STM works by scanning a sharp metallic tip over a conductive surface. A bias voltage is applied between tip and sample. When the tip is approached within a few Å from the sample, a tunneling current can be established indicating the proximity of tip and sample with very high accuracy. Due to its exponential distance dependance, most of the tunneling current flows through a single tip apex atom and atomic resolution both in- and perpendicular to the scanning plane is routinely achieved on clean surfaces when using a sharp tip.

There are two different operational modes of STM:

In constant height mode, the tip is scanned in a plane parallel to the surface. In case of a constant density of states (DOS) of the sample, the tunneling current between tip and sample reflects the sample relief. In this mode, adjustment of the tip-sample separation is not required and therefore a high scan speed can be obtained. However, constant height mode is only applicable if the sample surface is very flat as surface corrugations larger than typically 5-10 Å will cause the tip to crash. In this case, maintaining a constant tunneling current and therefore a quasi-constant tip-sample sepration is preferable. This is achieved by a PI-feedback loop wich monitors the tunneling current and keeps the tip-sample separation constant by varying the voltage on the z-piezo. This mode is referred to as constant current mode.

In addition to these two different scan modes, Scanning Tunneling Spectroscopy (STS) has proven to be an enourmosly valuable technique to investigate electronic properties of the sample surface. By varying the bias voltage at constant tip-sample separation, I/V spectra can be recorded. Furthermore, the tunneling conductance dI/dV can be obtained when applying a Lock-in technique to modulate the bias voltage and demodulate the tunneling current. It can be shown that dI/dV is a valid measure of the local sample density of states (LDOS). The LDOS is a very important piece of information when investigating phenomena such as superconductivity or charge density waves.

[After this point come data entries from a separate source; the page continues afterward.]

Relaxed structures: LaAgO3

Hydrostatic pressure was applied to LaAgO3. The atoms and the lattice relaxed at each pressure.

LaAgO3 (Pm-3m), unstable to distortion according to a learned potential, relaxed in PBE (Quantum ESPRESSO):
{"group": "Pm-3m", "cell": {"a": 4.1}, "sites": [["Ag", "1a", 0, 0, 0], ["La", "1b", 0.5, 0.5, 0.5], ["O", "3d", 0, 0, 0.5]]}

LaAgO3 (Pm-3m), unstable to distortion according to a learned potential, relaxed in rSCAN (VASP):
{"group": "Pm-3m", "cell": {"a": 4.055}, "sites": [["Ag", "1a", 0, 0, 0], ["La", "1b", 0.5, 0.5, 0.5], ["O", "3d", 0, 0, 0.5]]}

LaAgO3 (Pm-3m), at 5 GPa, relaxed in r2SCAN (VASP):
{"group": "Pm-3m", "cell": {"a": 4.022}, "sites": [["Ag", "1a", 0, 0, 0], ["La", "1b", 0.5, 0.5, 0.5], ["O", "3d", 0, 0, 0.5]]}

LaAgO3 (Pm-3m), at 5 GPa, relaxed in PBEsol (VASP):
{"group": "Pm-3m", "cell": {"a": 3.995}, "sites": [["Ag", "1a", 0, 0, 0], ["La", "1b", 0.5, 0.5, 0.5], ["O", "3d", 0, 0, 0.5]]}

LaAgO3 (Pm-3m), at 5 GPa, relaxed in rSCAN (VASP):
{"group": "Pm-3m", "cell": {"a": 4.017}, "sites": [["Ag", "1a", 0, 0, 0], ["La", "1b", 0.5, 0.5, 0.5], ["O", "3d", 0, 0, 0.5]]}

LaAgO3 (Pm-3m), at 5 GPa, relaxed in PBE (CP2K):
{"group": "Pm-3m", "cell": {"a": 4.067}, "sites": [["Ag", "1a", 0, 0, 0], ["La", "1b", 0.5, 0.5, 0.5], ["O", "3d", 0, 0, 0.5]]}

LaAgO3 (Pm-3m), at 10 GPa, relaxed in r2SCAN (VASP):
{"group": "Pm-3m", "cell": {"a": 3.989}, "sites": [["Ag", "1a", 0, 0, 0], ["La", "1b", 0.5, 0.5, 0.5], ["O", "3d", 0, 0, 0.5]]}

LaAgO3 (Pm-3m), at 10 GPa, relaxed in PBEsol (VASP):
{"group": "Pm-3m", "cell": {"a": 3.962}, "sites": [["Ag", "1a", 0, 0, 0], ["La", "1b", 0.5, 0.5, 0.5], ["O", "3d", 0, 0, 0.5]]}

LaAgO3 (Pm-3m), at 10 GPa, relaxed in rSCAN (VASP):
{"group": "Pm-3m", "cell": {"a": 3.984}, "sites": [["Ag", "1a", 0, 0, 0], ["La", "1b", 0.5, 0.5, 0.5], ["O", "3d", 0, 0, 0.5]]}

LaAgO3 (Pm-3m), at 10 GPa, relaxed in PBE (CP2K):
{"group": "Pm-3m", "cell": {"a": 4.03}, "sites": [["Ag", "1a", 0, 0, 0], ["La", "1b", 0.5, 0.5, 0.5], ["O", "3d", 0, 0, 0.5]]}

LaAgO3 (Pm-3m), at 15 GPa, relaxed in r2SCAN (VASP):
{"group": "Pm-3m", "cell": {"a": 3.959}, "sites": [["Ag", "1a", 0, 0, 0], ["La", "1b", 0.5, 0.5, 0.5], ["O", "3d", 0, 0, 0.5]]}

LaAgO3 (Pm-3m), at 15 GPa, relaxed in PBEsol (VASP):
{"group": "Pm-3m", "cell": {"a": 3.933}, "sites": [["Ag", "1a", 0, 0, 0], ["La", "1b", 0.5, 0.5, 0.5], ["O", "3d", 0, 0, 0.5]]}

LaAgO3 (Pm-3m), at 15 GPa, relaxed in PBE (Quantum ESPRESSO):
{"group": "Pm-3m", "cell": {"a": 3.987}, "sites": [["Ag", "1a", 0, 0, 0], ["La", "1b", 0.5, 0.5, 0.5], ["O", "3d", 0, 0, 0.5]]}

LaAgO3 (Pm-3m), at 15 GPa, relaxed in rSCAN (VASP):
{"group": "Pm-3m", "cell": {"a": 3.955}, "sites": [["Ag", "1a", 0, 0, 0], ["La", "1b", 0.5, 0.5, 0.5], ["O", "3d", 0, 0, 0.5]]}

STM gives true atomic resolution on selected samples even at ambient conditions. This technology can be applied to study conductive surfaces or thin nonconductive films and small objects deposited on conductive substrates.

attocube systems STMs

All attocube microscope systems are compatible with cryogenic and vacuum environments as well as high magnetic fields. The STM is also suited to be used in combination with a He3 insert allowing measurement temperatures down to 300 mK.

attoSTM I:
The attoSTM I is designed particularly for the use at extreme environmental conditions such as ultra low temperature, high magnetic fields, and high vacuum. To perform low temperature microscopy, the attoSTM I is cooled by a controlled exchange gas atmosphere in a liquid Helium bath cryostat. Alternatively, the STM can be operated under vacuum conditions.